The input text are always list of dish names where there are 1~3 adjectives and a noun
Inputs
thai iced tea
spicy fried chicken
sweet chili pork
thai chicken curry
outputs:
thai tea, iced tea
spicy chicken, fried chicken
sweet pork, chili pork
thai chicken, chicken curry, thai curry
Basically, I am looking to parse the sentence tree and try to generate bi-grams by pairing an adjective with the noun.

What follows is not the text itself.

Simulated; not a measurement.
{"formula": "C8H14O4", "space_group": "P2_1/c", "property": "refractive index and optical absorption", "method": {"name": "r²SCAN+rVV10 by independent particles, moved to HSE06's gap, without excitons, local fields, phonons or spin–orbit coupling", "program": "dft", "known_error": "In our tests on three crystals of molecules or rare-gas atoms the refractive index was 6 to 9% too high, partly because their relaxed cells are denser than the measured ones."}, "notes": ["Local fields, which are strong in a molecule or a molecular ion, would lower the index most along its bonds, and can halve the birefringence, though they hardly changed a carbonate's.", "The onsets rest on HSE06's gap, which is too narrow in such crystals, and leave out excitons, which lower a real edge and so take back much of that error, or reverse it. In our two tests, that gap lay 0.3 and 0.4 eV above the measured edge of absorption.", "The remaining notes are on the crystal's structure and ground state.", "In a crystal of molecules, the gap in r²SCAN+rVV10 was typically 35 to 45% narrower than by G₀W₀ in our tests."], "caution": "Some of these results are doubtful; see the notes after them.", "values": {"refractive_index_at_long_wavelengths": 1.54, "electronic_permittivity": 2.36, "refractive_index_at_589_nm": 1.55, "refractive_index_at_589_nm_by_polarisation": {"at 43° from c": 1.47, "at 44° from a": 1.57, "along b": 1.6}, "birefringence_at_long_wavelengths": 0.123, "birefringence_at_589_nm": 0.131, "abbe_number": 62, "onset_of_direct_absorption_at_1_per_μm_eV": 5.69, "onset_above_band_gap_eV": 0.72, "onset_of_direct_absorption_at_10_per_μm_eV": 6.36, "direct_absorption_at_589_nm_per_μm": 0, "efficiency_of_an_ideal_solar_cell_0.5_μm_thick_by_direct_absorption_percent": 0.0}, "structure": {"cell": {"a": 4.142, "b": 9.868, "c": 11.065, "beta": 90.96}, "sites": [["C", "4e", 0.1221, 0.0248, 0.0483], ["C", "4e", 0.1742, 0.2128, 0.2716], ["C", "4e", 0.3252, 0.2203, 0.1484], ["C", "4e", 0.3808, 0.1368, 0.6049], ["H", "4e", 0.0463, 0.7271, 0.7251], ["H", "4e", 0.1506, 0.0843, 0.5917], ["H", "4e", 0.1195, 0.1082, 0.2961], ["H", "4e", 0.3425, 0.2544, 0.3387], ["H", "4e", 0.5107, 0.1363, 0.5199], ["H", "4e", 0.5217, 0.0817, 0.6731], ["H", "4e", 0.5482, 0.1618, 0.1467], ["O", "4e", 0.1052, 0.1577, 0.0587], ["O", "4e", 0.3002, 0.55, 0.6046]], "relaxed_in": "r²SCAN+rVV10", "starting_structure": "a measured one from the Crystallography Open Database"}, "ground_state": {"method": "r²SCAN+rVV10", "program": "dft", "energy_above_hull_meV_per_atom": 148, "magnetic_order": "none"}, "notes_on_the_results": {"notes": ["Every transition is moved up by 1.37 eV, which makes the least direct gap 5.01 eV, as in HSE06. The band gap in HSE06 is 4.97 eV, and without phonons nothing is absorbed between the two.", "The transition across r²SCAN+rVV10's least direct gap, at Γ, is weak: its Kane energy 2|p|²/m is 0.02 eV, as a mean over polarisations. That is summed over the 2 transitions within about 0.03 eV of the lowest. The first transition at that point whose mean Kane energy is 1 eV or more lies 1.62 eV higher.", "Direct absorption that is under 1 per μm, but can still matter in a thick piece, begins at the least direct gap of 5.01 eV.", "Some polarisation reaches 1 per μm at 5.03 eV, but from 5.10 to 5.57 eV none does, and only at 6.48 eV do they all. The first polarisation lies along b and the last at 24° from c, 90° apart. In between, the strongest absorption falls back to 0.00 per μm, at 5.92 eV.", "Up to 12 eV, the mean ε₂, smoothed by 0.1 eV, has peaks of 1.3 at 6.6 eV, 0.55 at 8.1 eV, 0.93 at 8.9 eV and 1.5 at 10.2 eV.", "A weaker band lies below the main absorption, and the onset at 1 per μm may be either's.", "The remaining notes are on the crystal's structure and ground state.", "Its volume ends 5% smaller than in the measured structure from which it began. The calculation leaves out thermal and zero-point expansion."]}, "run_times": {"this_property": ["HSE06 single point with band energies (52 atoms, 12 k-points, bands at 4 k-points): 39 s on 16 vCPUs (Intel Xeon).", "r²SCAN+rVV10 single point with independent-particle optics (52 atoms, 40 k-points, 20-point k-mesh for the optics, 187 bands, k·p interpolation between the k-points): 40 s on 16 vCPUs (Intel Xeon).", "r²SCAN+rVV10 single point with independent-particle optics (52 atoms, 40 k-points, 1 k-point for the optics, 76 empty bands): 24 s on 16 vCPUs (Intel Xeon).", "Together these used 27 vCPU-minutes."]}}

And I would like to achieve this with spacy or nltk
I used spacy 2.0 with english model. To find nouns and "not-nouns" to parse the input and then I put together not-nouns and nouns to create a desired output.
Your input:
s = ["thai iced tea",
"spicy fried chicken",
"sweet chili pork",
"thai chicken curry",]
Spacy solution:
import spacy
nlp = spacy.load('en') # import spacy, load model
def noun_notnoun(phrase):
doc = nlp(phrase) # create spacy object
token_not_noun = []
notnoun_noun_list = []
for item in doc:
if item.pos_ != "NOUN": # separate nouns and not nouns
token_not_noun.append(item.text)
if item.pos_ == "NOUN":
noun = item.text
for notnoun in token_not_noun:
notnoun_noun_list.append(notnoun + " " + noun)
return notnoun_noun_list
Call function:
for phrase in s:
print(noun_notnoun(phrase))
Results:
['thai tea', 'iced tea']
['spicy chicken', 'fried chicken']
['sweet pork', 'chili pork']
['thai chicken', 'curry chicken']